Watching an exciting media
It is important to consider the majority of Canadians did not by any stretch elect Stephen Harper as leader of the nation. A select group of members of parliament elected to represent the riding and needs of the electorate in their riding voted to make Harper leader the newly formed Reform based Conservative party. In so doing the party leader becomes the leader of the country usually if not always selected and backed by between 30% and 35% of the population. Because the leader of the political party holding most seats he is able to depend on the people that elected him to leadership. Majority power allows the ruling political organization can present laws and programs to the elected House of Commons and overpower the opposition.
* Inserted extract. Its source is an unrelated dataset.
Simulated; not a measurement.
{"formula": "EuGe3", "space_group": "P6_3/mmc", "property": "Bader charges", "method": {"name": "r²SCAN, with Bader's analysis of the density", "program": "our DFT code", "known_error": "In our tests on over 100 crystals, our DFT code's and VASP's mean charges of an element differed by 0.01 e in the median, and by about 0.3 e at most, in perchlorates, where our DFT code's match a calculation with all the electrons."}, "notes": ["A Bader charge is not an oxidation state: in a salt it's usually smaller, and in an alloy it also counts how the atoms share the space.", "Our own script averages the atoms' charges, and gives any maximum of the density on a bond between two like atoms of a non-metal or metalloid to those atoms.", "Electrons between the atoms, as in an electride, count as an atom's unless the density has a maximum there.", "The remaining notes are on the crystal's structure and ground state.", "r²SCAN puts Eu's filled 4f levels too high, which narrows the gap of a compound of divalent Eu or closes it, and its volume can be 5% too small.", "r²SCAN can choose the wrong magnetic order in a metal."], "caution": "The crystal's structure or ground state is in some doubt; see the notes after the results.", "values": {"mean_charges_e": {"Eu": 1.33, "Ge": -0.44}, "mean_basin_volumes_Å3": {"Eu": 19.9, "Ge": 22.4}}, "structure": {"cell": {"a": 6.347, "c": 4.985}, "sites": [["Eu", "2c", "1/3", "2/3", 0.25], ["Ge", "6h", 0.8616, 0.7232, 0.25]], "relaxed_in": "r²SCAN", "starting_structure": "a calculated one from the Materials Project"}, "ground_state": {"method": "r²SCAN", "program": "our DFT code", "energy_above_hull_meV_per_atom": 98, "magnetic_order": "antiferromagnetic"}, "notes_on_the_results": {"notes": ["The remaining notes are on the crystal's structure and ground state.", "Learned potentials relaxed some other structures of this formula and put them higher, and DFT didn't calculate them, so one may still be lower."]}, "run_times": {"this_property": ["Our DFT code, r²SCAN single point with Bader charges (16 atoms, 320 k-points, spin-polarised): 96 s on 16 vCPUs (AMD EPYC)."]}}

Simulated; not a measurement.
{"formula": "HfZrTiNi2Pd2As4", "space_group": "Pm", "property": "Bader charges", "method": {"name": "r²SCAN, with Bader's analysis of the density", "program": "our DFT code", "known_error": "In our tests on over 100 crystals, our DFT code's and VASP's mean charges of an element differed by 0.01 e in the median, and by about 0.3 e at most, in perchlorates, where our DFT code's match a calculation with all the electrons."}, "notes": ["Sites are numbered by element in the order of the structure's list, and are given only where an element's atoms differ by 0.05 e or more.", "A Bader charge is not an oxidation state: in a salt it's usually smaller, and in an alloy it also counts how the atoms share the space.", "Our own script averages the atoms' charges, and gives any maximum of the density on a bond between two like atoms of a non-metal or metalloid to those atoms.", "Electrons between the atoms, as in an electride, count as an atom's unless the density has a maximum there.", "The values leave out spin–orbit coupling."], "structure": {"cell": {"a": 6.398, "b": 3.816, "c": 7.461, "beta": 91.08}, "sites": [["Hf", "1a", 0, 0, 0], ["Zr", "1b", 0.4438, 0.5, 0.4982], ["Ti", "1b", 0.9388, 0.5, 0.636], ["Ni", "1a", 0.6125, 0, 0.7615], ["Ni", "1b", 0.3252, 0.5, 0.8673], ["Pd", "1a", 0.1235, 0, 0.3739], ["Pd", "1b", 0.8373, 0.5, 0.2467], ["As", "1a", 0.231, 0, 0.7016], ["As", "1a", 0.7307, 0, 0.4588], ["As", "1b", 0.2601, 0.5, 0.1731], ["As", "1b", 0.7028, 0.5, 0.925]], "relaxed_in": "r²SCAN", "starting_structure": "a calculated one from the Open Quantum Materials Database"}, "values": {"mean_charges_e": {"Hf": 1.75, "Zr": 1.66, "Ti": 1.41, "Ni": -0.13, "Pd": -0.48, "As": -0.9}, "charges_of_unlike_sites_e": {"Pd1": -0.54, "Pd2": -0.42, "As1": -1.11, "As2": -0.96, "As3": -0.66, "As4": -0.88}, "mean_basin_volumes_Å3": {"Hf": 13.6, "Zr": 13.5, "Ti": 10.7, "Ni": 13.1, "Pd": 18.0, "As": 20.6}}, "ground_state": {"method": "r²SCAN", "program": "our DFT code", "energy_above_hull_meV_per_atom": 27, "magnetic_order": "none"}, "run_times": {"this_property": ["Our DFT code, r²SCAN single point with Bader charges (11 atoms, 480 k-points): 36 s on 16 vCPUs (Intel Xeon)."]}}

If opposition members try to block proposed legislation the government has the right to call an end to any discussion taking place in the House by passing a motion of closure. The system means in the case of the Harper government unpopular legislation and some only benefitting the political party will become law. The British based Canadian political system is not perfect but in retrospect among the best in the world. The strength of system is a specific term of office and the ability of the electorate to express dissatisfaction with a leader by electing a minority of his party members in the next election. There is an indication if opinion polls can be believed that the Harper dynasty might crumple or even fall in the 2015 federal election.
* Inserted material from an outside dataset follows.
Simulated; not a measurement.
{"formula": "CsCu3Zn2V2O10Cl", "space_group": "C2", "property": "magnetic ground state among collinear orders", "method": {"name": "r²SCAN", "program": "dft", "known_error": "On insulators without a U in our tests, it told rightly whether a magnet has a net moment or is an antiferromagnet in 124 of 135, missed measured ordered moments by 0.4 μB on average, and gave an order to 9 of 22 that really have none. Its competing phases and elements may have used any of our builds. Put on one zero, their energies agreed within 0.13 meV per atom in nine of ten, but about one magnetic run in fifty ended in another state."}, "notes": ["The moments are spins alone, and a site's is that within a sphere whose radius is about 0.4 of its atom's shortest bond.", "A label such as Cu1 counts that element's sites, in the structure's order."], "caution": "Some of these results are doubtful; see the notes after them.", "values": {"magnetic_order": "antiferromagnetic", "kind_of_order_is_decided_in_this_method": false, "net_moment_μB_per_formula_unit": 0.0, "site_moments_μB": {"Cu1": [0.61, -0.61], "Cu2": [0.6, -0.6], "O2": [0.07, -0.07], "O5": [0.05, -0.05], "O4": [0.06, -0.06], "O1": [0.05, -0.05]}, "list_of_orders": [{"order": "the ground state's order (spins opposed in 2/3 of the Cu–Cu pairs at 3.17 Å, 1/3 at 5.49 Å and none at 8.48 Å)", "energy_meV_per_magnetic_atom": -13.7}, {"order": "spins opposed in 2/3 of the Cu–Cu pairs at 3.17 Å, 2/3 at 5.49 Å and none at 8.48 Å", "energy_meV_per_magnetic_atom": -13.0}, {"order": "spins opposed in 1/3 of the Cu–Cu pairs at 3.17 Å, 2/3 at 5.49 Å and all at 8.48 Å", "energy_meV_per_magnetic_atom": -9.6}, {"order": "spins opposed in none of the Cu–Cu pairs at 3.17 Å, none at 5.49 Å and all at 8.48 Å", "energy_meV_per_magnetic_atom": -0.4}, {"order": "parallel spins", "energy_meV_per_magnetic_atom": 0}]}, "structure": {"cell": {"a": 10.93, "b": 6.388, "c": 8.469, "beta": 90.07}, "sites": [["Cs", "2a", 0, 0, 0], ["Cu", "2b", 0, 0.5291, 0.5], ["Cu", "4c", 0.2463, 0.7613, 0.4999], ["Zn", "4c", 0.1671, 0.5068, 0.2255], ["V", "4c", 0.1683, 0.5073, 0.801], ["O", "4c", 0.0175, 0.5093, 0.7388], ["O", "4c", 0.1675, 0.5073, 0.464], ["O", "4c", 0.1711, 0.507, 0.9981], ["O", "4c", 0.2425, 0.2835, 0.7354], ["O", "4c", 0.2429, 0.7306, 0.7353], ["Cl", "2b", 0, 0.9559, 0.5]], "relaxed_in": "r²SCAN", "starting_structure": "a calculated one from the Open Quantum Materials Database"}, "ground_state": {"method": "r²SCAN", "program": "dft", "energy_above_hull_meV_per_atom": 17}, "notes_on_the_results": {"notes": ["By their coarse meshes of k-points, the list's energies can be several meV off.", "The crystal's relaxation began in space group P-3m1 with 19 atoms in the primitive cell, and didn't keep that symmetry.", "The magnetic order is undecided, since the lowest states are too close to rank with confidence. One of them has a net moment of 1.0 μB per formula unit, and the values are for another. Spins are parallel out to 3.07 Å, and opposed in all of the Cu2–Cu2 pairs at 3.19 Å and in all of the Cu1–Cu2 pairs at 3.26 Å. The spins form (010) layers 1.5 to 1.7 Å apart, two up and two down.", "This is the lowest state found from six collinear starts. The list's distances and energies, per Cu, are from rougher runs with fewer k-points, on the structure relaxed from parallel spins. With the two compared states relaxed and with the full k-points, this state lies 24 meV per Cu below parallel spins. The list leaves out the state without moments, which lies at +198.", "Without a U, the gap in r²SCAN of a compound with moments on an open d shell can be several times too narrow."]}}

Stephen Harper has changed the way Canadian leaders communicate with the majority of Canadians. With especially strong money raising teams, well connected to the majority of Canadian commercial financial money makers, the government has resources to control in a couple of ways. Financing mean personal attack advertising which in turn might suggest reluctance by the corporate leaders of losing the ad revenue generated together with departmental government advertising. Some pundits accuse the prime minister’s office of designing both types of ads for political advantage.
The current Harper government is labeled as Conservative but recent party history indicates the majority of people especially from some western provinces are actually Reform party stalwarts that some pundits claim hijacked the former Progressive Conservative party replacing it with Reform party ideals and leadership. Some of those media columnists and commentators have even suggested Harper Government’s ideology is allied to the politically hard right American Republican Tea Party.
Maclean magazine columnists Paul Wells in his latest book states during media interviews that Prime Minister Stephen Harper is changing the way future Prime Ministers will communicate with the electorate. Harper is renowned by the press corps for avoiding press conferences and media questioning. Recent press conferences on topical and important issues to Canadians were held in the United States and Europe rather than in Canada to address Canadians. One of those press conferences was announcing the proposed European free trade agreement that the Harper government claims is the most important legislation since the North American Free Trade Agreement (NAFTA) introduced and approved by parliament during Brian Mulroney’s term as Prime Minister. Many Canadian industries and commercial enterprises are asking why such an important announcement wasn’t made in Canada so the Prime Minister could explain and answer questions about such an important piece of legislation that will undoubtedly have a permanent affect on Canadian trade practices. On the other hand it is a fact that Harper will not answer questions of the media unless the questions are submitted in advance and subject to acceptance or rejection. Besides according to the PM’s habit of travelling across the world while parliament is in session and proroguing the House of Commons more often than any past Prime Minister it is beyond expectation that Canada’s majority party leader would agree to answering questions the majority of Canadians would like to hear. He might be asked why he is reluctant to meet with the provincial premiers to discuss the needs of the country as a whole.